A bill proposed in Texas would allow municipalities to legalize cannabis within their borders and direct the state Commission of Licensing and Regulation to adopt all necessary rules for the administration and enforcement of this bill, including licensing, regulation, testing standards, and transportation.
Under the measure, adults 21 and older would be allowed to possess and transport up to 2.5 ounces of cannabis and up to 15 grams of concentrate. At their homes, adults would be allowed to possess or process no more than 10 ounces of cannabis and if any more than 2.5 ounces is in a person’s home, the excess must be securely stored.
In a statement announcing the legislation, State Rep. Jessica González (D) said the bill would allow “local communities to make the best decision for themselves regarding cannabis legalization.”

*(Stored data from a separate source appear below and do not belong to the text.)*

Relaxed structures from a DFT study of these cases:
- tetrakis(dimethylamido)hafnium adsorbed on a full inhibitor layer of HCOOH (bound by HCOOH → CHO2* + ½ H2; 6.7 per nm²) on bare Cu(111)
- the reaction Hf(NMe2)4 → C8H23HfN4* + H* (by C-H scission; Hf(NMe2)4 = tetrakis(dimethylamido)hafnium) at a full inhibitor layer of HCOOH (bound by HCOOH → CHO2* + ½ H2; 6.7 per nm²) on bare Cu(111)
- the reaction Hf(NMe2)4 → Hf(NMe2)3* + NMe2* (Hf(NMe2)4 = tetrakis(dimethylamido)hafnium) at a full inhibitor layer of HCOOH (bound by HCOOH → CHO2* + ½ H2; 6.7 per nm²) on bare Cu(111)
- the reaction [CHO2]* + Hf(NMe2)4 → NMe2* + [CHO2]Hf(NMe2)3* (Hf(NMe2)4 = tetrakis(dimethylamido)hafnium) at a full inhibitor layer of HCOOH (bound by HCOOH → CHO2* + ½ H2; 6.7 per nm²) on bare Cu(111)
- tetrakis(dimethylamido)hafnium adsorbed on a full inhibitor layer of HCOOH (bound by HCOOH → CHO2* + ½ H2; 6.7 per nm²), less one molecule per cell, on bare Cu(111)
- the reaction Hf(NMe2)4 → C8H23HfN4* + H* (by C-H scission; Hf(NMe2)4 = tetrakis(dimethylamido)hafnium) at a full inhibitor layer of HCOOH (bound by HCOOH → CHO2* + ½ H2; 6.7 per nm²), less one molecule per cell, on bare Cu(111)

They can include metastable forms and reference structures, such as a clean host or a free molecule. Learned potentials proposed many of the starting structures, and made any amorphous part.

A slab (C18Cu108H34HfN4O20), relaxed in r2SCAN+rVV10 with the first 54 atoms held:
185
Lattice="13.0813 0 0 -6.5407 11.3288 0 0 0 30" pbc="T T F"
Cu 2.907 0 6
Cu 7.267 0 6
Cu 11.628 0 6
Cu 0.727 1.259 6
Cu 5.087 1.259 6
Cu 9.448 1.259 6
Cu -1.454 2.518 6
Cu 2.907 2.518 6
Cu 7.267 2.518 6
Cu 0.727 3.776 6
Cu 5.087 3.776 6
Cu 9.448 3.776 6
Cu -1.454 5.035 6
Cu 2.907 5.035 6
Cu 7.267 5.035 6
Cu -3.634 6.294 6
Cu 0.727 6.294 6
Cu 5.087 6.294 6
Cu -1.454 7.553 6
Cu 2.907 7.553 6
Cu 7.267 7.553 6
Cu -3.634 8.811 6
Cu 0.727 8.811 6
Cu 5.087 8.811 6
Cu -5.814 10.07 6
Cu -1.453 10.07 6
Cu 2.907 10.07 6
Cu 1.454 0 8.056
Cu 5.814 0 8.056
Cu 10.174 0 8.056
Cu -0.727 1.259 8.056
Cu 3.634 1.259 8.056
Cu 7.994 1.259 8.056
Cu 1.454 2.518 8.056
Cu 5.814 2.518 8.056
Cu 10.174 2.518 8.056
Cu -0.727 3.776 8.056
Cu 3.634 3.776 8.056
Cu 7.994 3.776 8.056
Cu -2.907 5.035 8.056
Cu 1.454 5.035 8.056
Cu 5.814 5.035 8.056
Cu -0.727 6.294 8.056
Cu 3.634 6.294 8.056
Cu 7.994 6.294 8.056
Cu -2.907 7.553 8.056
Cu 1.454 7.553 8.056
Cu 5.814 7.553 8.056
Cu -5.087 8.811 8.056
Cu -0.727 8.811 8.056
Cu 3.634 8.811 8.056
Cu -2.907 10.07 8.056
Cu 1.454 10.07 8.056
Cu 5.814 10.07 8.056
Cu 6.545 11.309 10.027
Cu 2.188 1.237 10.094
Cu 6.527 1.237 10.142
Cu 10.892 1.242 10.076
Cu -0.015 2.503 10.109
Cu 4.372 2.513 10.094
Cu 8.707 2.482 10.084
Cu 6.543 3.744 10.085
Cu -2.169 3.768 10.095
Cu 2.147 3.762 10.078
Cu 4.346 5.022 10.107
Cu 8.7 5.044 10.09
Cu 2.162 6.267 10.117
Cu 6.515 6.286 10.104
Cu 4.354 7.552 10.085
Cu 2.159 8.794 10.12
Cu 6.536 8.794 10.106
Cu -4.335 10.057 10.143
Cu 4.346 10.058 10.084
Cu -2.182 11.305 10.15
Cu 2.14 11.298 10.078
Cu -0.02 5.027 10.161
Cu -2.191 6.285 10.164
Cu -0.024 7.532 10.16
Cu 8.72 7.535 10.155
Cu -2.202 8.782 10.163
Cu -0.021 10.031 10.157
Cu 2.904 2.509 12.049
Cu 9.424 3.741 12.024
Cu 0.722 1.213 12.09
Cu 9.451 1.202 12.07
Cu 11.565 2.481 12.134
Cu 5.124 3.774 12.118
Cu 2.879 4.964 12.119
Cu 7.228 5.031 12.087
Cu 5.019 6.314 12.123
Cu 2.916 7.525 12.096
Cu 7.198 7.532 12.133
Cu 5.066 8.859 12.131
Cu 2.919 10.079 12.103
Cu 7.251 10.083 12.097
Cu 5.15 11.321 12.059
Cu 2.893 0.032 12.223
Cu 5.085 1.293 12.153
Cu 7.334 2.49 12.163
Cu 0.681 3.689 12.157
Cu -1.48 4.983 12.197
Cu 0.726 6.238 12.182
Cu 9.4 6.218 12.203
Cu -1.488 7.527 12.221
Cu -3.723 8.801 12.232
Cu 0.773 8.771 12.207
Cu -1.487 10.037 12.179
Cu 0.675 11.304 12.155
H -6.505 11.295 13.057
O 6.096 4.52 13.849
O 3.067 3.94 13.887
O 4.047 6.878 13.912
O 3.04 11.289 13.862
O 7.359 0.003 14.135
O 4.903 1.516 14.093
O 11.597 2.049 14.068
O 0.899 3.405 14.13
O 1.048 6.303 14.127
O 7.142 7.437 14.098
O 1.314 8.538 14.139
O 4.841 8.964 14.141
O -1.55 9.954 14.13
O 2.872 0.543 14.172
O 7.545 2.842 14.168
O -1.647 4.893 14.159
O 9.372 5.788 14.164
O -1.511 7.712 14.197
O -4.19 8.844 14.2
H 9.705 2.601 14.589
C 2.047 3.602 14.565
C 6.798 3.752 14.578
C 4.45 7.872 14.593
C 1.973 11.286 14.57
C 3.907 1.043 14.685
C -2.67 5.348 14.721
C 1.255 7.403 14.683
C 8.008 8.107 14.704
C -1.561 8.852 14.719
C 10.69 2.215 14.89
H 12.224 0.103 15.393
H -5.663 10.744 15.53
H 2.213 3.45 15.643
H 6.741 3.926 15.662
H 4.431 7.746 15.687
H 2.122 11.257 15.66
H 3.937 1.093 15.785
H -2.666 5.329 15.824
H 1.414 7.38 15.774
H 7.983 8.054 15.806
H -1.611 8.886 15.819
C 0.106 0.099 15.89
O 10.823 1.936 16.131
H -0.168 4.873 16.148
H 1.459 5.226 16.712
N 0.323 0.893 16.86
H 2.25 0.031 17.079
C 0.43 5.038 17.051
H 8.867 2.918 17.171
H 8.648 4.677 17.214
H 2.127 1.788 17.404
C 1.628 0.822 17.507
H 0.075 5.962 17.535
Hf -1.152 2.58 17.759
C 9.028 3.809 17.78
N 0.371 3.905 17.956
N 10.43 3.969 18.117
H -2.809 6.073 18.316
H 1.483 0.648 18.575
H 8.401 3.725 18.681
H 2.333 4.116 18.719
H 5.614 10.878 18.677
C -2.48 5.186 18.883
C 1.288 4.053 19.063
H -1.434 5.332 19.159
N 11.913 1.482 19.469
C 11.968 0.045 19.63
H 1.09 4.974 19.635
H 1.209 3.207 19.748
H 10.006 5.171 19.811
H 4.485 10.977 20.035
H 6.225 11.077 20.329
H -1.484 3.221 20.615
C 11.631 2.136 20.734
H 10.665 1.817 21.152
H -0.676 1.905 21.48

A slab (C18Cu108H34HfN4O20), relaxed in r2SCAN+rVV10 with the first 54 atoms held:
185
Lattice="13.0813 0 0 -6.5407 11.3288 0 0 0 30" pbc="T T F"
Cu 2.907 0 6
Cu 7.267 0 6
Cu 11.628 0 6
Cu 0.727 1.259 6
Cu 5.087 1.259 6
Cu 9.448 1.259 6
Cu -1.454 2.518 6
Cu 2.907 2.518 6
Cu 7.267 2.518 6
Cu 0.727 3.776 6
Cu 5.087 3.776 6
Cu 9.448 3.776 6
Cu -1.454 5.035 6
Cu 2.907 5.035 6
Cu 7.267 5.035 6
Cu -3.634 6.294 6
Cu 0.727 6.294 6
Cu 5.087 6.294 6
Cu -1.454 7.553 6
Cu 2.907 7.553 6
Cu 7.267 7.553 6
Cu -3.634 8.811 6
Cu 0.727 8.811 6
Cu 5.087 8.811 6
Cu -5.814 10.07 6
Cu -1.453 10.07 6
Cu 2.907 10.07 6
Cu 1.454 0 8.056
Cu 5.814 0 8.056
Cu 10.174 0 8.056
Cu -0.727 1.259 8.056
Cu 3.634 1.259 8.056
Cu 7.994 1.259 8.056
Cu 1.454 2.518 8.056
Cu 5.814 2.518 8.056
Cu 10.174 2.518 8.056
Cu -0.727 3.776 8.056
Cu 3.634 3.776 8.056
Cu 7.994 3.776 8.056
Cu -2.907 5.035 8.056
Cu 1.454 5.035 8.056
Cu 5.814 5.035 8.056
Cu -0.727 6.294 8.056
Cu 3.634 6.294 8.056
Cu 7.994 6.294 8.056
Cu -2.907 7.553 8.056
Cu 1.454 7.553 8.056
Cu 5.814 7.553 8.056
Cu -5.087 8.811 8.056
Cu -0.727 8.811 8.056
Cu 3.634 8.811 8.056
Cu -2.907 10.07 8.056
Cu 1.454 10.07 8.056
Cu 5.814 10.07 8.056
Cu 6.518 1.244 10.143
Cu -0.005 2.474 10.098
Cu 8.698 2.473 10.095
Cu 2.196 3.762 10.099
Cu 6.527 3.751 10.114
Cu 10.913 3.751 10.085
Cu -0.021 5.025 10.099
Cu 8.708 5.016 10.065
Cu 2.161 6.273 10.115
Cu 6.514 6.269 10.08
Cu -0.023 7.54 10.096
Cu 4.34 7.53 10.116
Cu 8.714 7.528 10.079
Cu -2.208 8.79 10.1
Cu 2.172 8.797 10.06
Cu 6.517 8.817 10.094
Cu -4.37 10.07 10.136
Cu -0.012 10.052 10.097
Cu 4.373 10.081 10.09
Cu -2.193 11.316 10.127
Cu 2.156 11.326 10.076
Cu 6.549 11.311 10.14
Cu 2.188 1.257 10.165
Cu 10.896 1.258 10.153
Cu 4.355 2.51 10.163
Cu 4.357 5.027 10.153
Cu -2.182 6.256 10.163
Cu 9.424 3.719 12.005
Cu 0.741 3.756 12.029
Cu 7.222 7.539 12.028
Cu 2.9 10.084 12.015
Cu 7.258 5.025 12.085
Cu 0.642 6.235 12.119
Cu 9.443 6.236 12.134
Cu 2.873 7.565 12.114
Cu -3.676 8.736 12.11
Cu 0.761 8.787 12.086
Cu 5.022 8.832 12.121
Cu -1.472 10.035 12.094
Cu 0.701 11.275 12.131
Cu 11.621 0.01 12.169
Cu 5.083 1.234 12.183
Cu 9.422 1.215 12.168
Cu 0.741 1.251 12.166
Cu -1.447 2.521 12.208
Cu 7.281 2.509 12.17
Cu 2.901 2.563 12.221
Cu 5.116 3.79 12.185
Cu 2.887 5.079 12.154
Cu 5.098 6.319 12.19
Cu -1.498 7.474 12.156
Cu 7.241 10.01 12.185
Cu -3.63 11.293 12.189
Cu -1.52 4.971 12.271
O -1.174 8.821 13.72
N -1.471 3.707 13.816
O 8.308 5.726 13.786
O 1.922 8.216 13.874
O -3.846 8.533 14.049
O 11.755 0.131 14.109
O 9.27 0.802 14.084
O 0.667 1.162 14.107
O 7.352 2.757 14.141
O 5.447 3.938 14.134
H 0.608 3.969 14.146
O 2.919 5.137 14.124
O 0.501 6.505 14.082
O 5.56 6.706 14.118
O 4.613 8.738 14.052
O 7.279 9.612 14.148
O 0.832 10.94 14.078
O 5.027 1.124 14.151
O 2.848 2.893 14.181
H 9.515 3.433 14.157
O -3.411 11.261 14.151
C 8.349 0.168 14.639
C 1.253 7.377 14.551
C 5.068 7.74 14.646
C -0.312 0.608 14.661
C 4.042 0.586 14.706
C 6.391 3.342 14.695
C 10.472 3.439 14.689
C -0.327 3.868 14.705
C 2.95 4.025 14.708
C -4.801 9.068 14.661
C 8.38 5.963 15.016
C -1.272 8.995 14.969
H 10.568 2.454 15.157
H -0.44 4.774 15.31
H -1.055 10.009 15.33
H -0.218 3.006 15.371
H 10.422 4.196 15.477
H 7.439 5.93 15.585
O 9.453 6.23 15.603
H 1.33 7.452 15.645
H 8.404 0.084 15.736
H 5.042 7.765 15.748
H -0.283 0.553 15.762
H 3.987 0.671 15.804
H 6.39 3.349 15.798
H 3.046 4.052 15.805
O -1.535 8.104 15.799
H -4.755 9.029 15.764
H 8.608 4.161 16.823
Hf -2.498 6.858 17.27
H -1.836 9.856 17.619
H 0.755 4.832 17.682
H -3.472 10.531 17.677
H 1.321 7.217 17.805
C 8.748 4.231 17.901
N -0.628 6.403 17.986
H 0.027 8.404 18.024
H -0.898 4.325 18.069
H 9.167 3.269 18.236
N -3.33 8.48 18.178
C -2.781 9.822 18.162
C -0.136 5.076 18.284
N 9.612 5.332 18.253
C 0.361 7.405 18.314
H 7.755 4.322 18.371
H 7.767 9.13 18.506
H 8.095 7.443 18.947
C -4.566 8.449 18.939
H -2.598 10.194 19.18
H 0.154 4.978 19.342
H 0.578 7.425 19.393
C 9.872 5.314 19.685
H 10.361 4.38 19.999
H -2.558 6.144 19.977
H -4.409 8.766 19.98
H 8.94 5.406 20.263

A slab (C18Cu108H34HfN4O20), relaxed in r2SCAN+rVV10 with the first 54 atoms held:
185
Lattice="13.0813 0 0 -6.5407 11.3288 0 0 0 30" pbc="T T F"
Cu 2.907 0 6
Cu 7.267 0 6
Cu 11.628 0 6
Cu 0.727 1.259 6
Cu 5.087 1.259 6
Cu 9.448 1.259 6
Cu -1.454 2.518 6
Cu 2.907 2.518 6
Cu 7.267 2.518 6
Cu 0.727 3.776 6
Cu 5.087 3.776 6
Cu 9.448 3.776 6
Cu -1.454 5.035 6
Cu 2.907 5.035 6
Cu 7.267 5.035 6
Cu -3.634 6.294 6
Cu 0.727 6.294 6
Cu 5.087 6.294 6
Cu -1.454 7.553 6
Cu 2.907 7.553 6
Cu 7.267 7.553 6
Cu -3.634 8.811 6
Cu 0.727 8.811 6
Cu 5.087 8.811 6
Cu -5.814 10.07 6
Cu -1.453 10.07 6
Cu 2.907 10.07 6
Cu 1.454 0 8.056
Cu 5.814 0 8.056
Cu 10.174 0 8.056
Cu -0.727 1.259 8.056
Cu 3.634 1.259 8.056
Cu 7.994 1.259 8.056
Cu 1.454 2.518 8.056
Cu 5.814 2.518 8.056
Cu 10.174 2.518 8.056
Cu -0.727 3.776 8.056
Cu 3.634 3.776 8.056
Cu 7.994 3.776 8.056
Cu -2.907 5.035 8.056
Cu 1.454 5.035 8.056
Cu 5.814 5.035 8.056
Cu -0.727 6.294 8.056
Cu 3.634 6.294 8.056
Cu 7.994 6.294 8.056
Cu -2.907 7.553 8.056
Cu 1.454 7.553 8.056
Cu 5.814 7.553 8.056
Cu -5.087 8.811 8.056
Cu -0.727 8.811 8.056
Cu 3.634 8.811 8.056
Cu -2.907 10.07 8.056
Cu 1.454 10.07 8.056
Cu 5.814 10.07 8.056
Cu 6.514 1.244 10.118
Cu 10.906 1.266 10.126
Cu -0.001 2.476 10.102
Cu 8.699 2.484 10.073
Cu -2.165 3.758 10.078
Cu 2.197 3.758 10.101
Cu 6.525 3.761 10.121
Cu -0.019 5.025 10.105
Cu 8.704 5.028 10.068
Cu 2.167 6.265 10.114
Cu 6.513 6.269 10.085
Cu -0.017 7.534 10.092
Cu 4.345 7.528 10.112
Cu 8.715 7.532 10.081
Cu -2.211 8.79 10.106
Cu 2.183 8.805 10.065
Cu 6.513 8.816 10.09
Cu -4.372 10.067 10.136
Cu -0.018 10.052 10.102
Cu 4.36 10.077 10.106
Cu -2.201 11.31 10.125
Cu 2.165 11.32 10.068
Cu 6.545 11.311 10.138
Cu 2.182 1.252 10.173
Cu 4.355 2.509 10.166
Cu 4.36 5.019 10.165
Cu -2.185 6.258 10.168
Cu 0.744 3.748 12.036
Cu 9.421 3.739 11.99
Cu 7.221 7.543 12.022
Cu 11.607 0.029 12.148
Cu 9.451 1.267 12.114
Cu 7.292 2.5 12.127
Cu 7.259 5.03 12.106
Cu 0.657 6.225 12.13
Cu -1.486 7.478 12.148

“Twenty-one states in America have legalized cannabis, and 27 states have decriminalized the use of cannabis. In a recent study, a majority of Texans supported some form of legalization of cannabis use. While Texas has made progress with the Compassionate Use Act, we have been left behind on a potential revenue source that would increase investments in public education, stop unnecessary arrests for cannabis possession, and create jobs in our state.” — González in a press release
The measure would impose a 10% tax on cannabis products and direct the revenue to cannabis regulation (10%), testing and quality control (10%), to participating local governments for oversight purposes (20%), with the remainder earmarked to the Foundation School Fund.
During the midterm elections, five Texas cities – Denton, Elgin, Harker Heights, Killeen, and San Marcos – voted to decriminalize cannabis possession within their borders. Last year, voters in Austin passed similar reforms.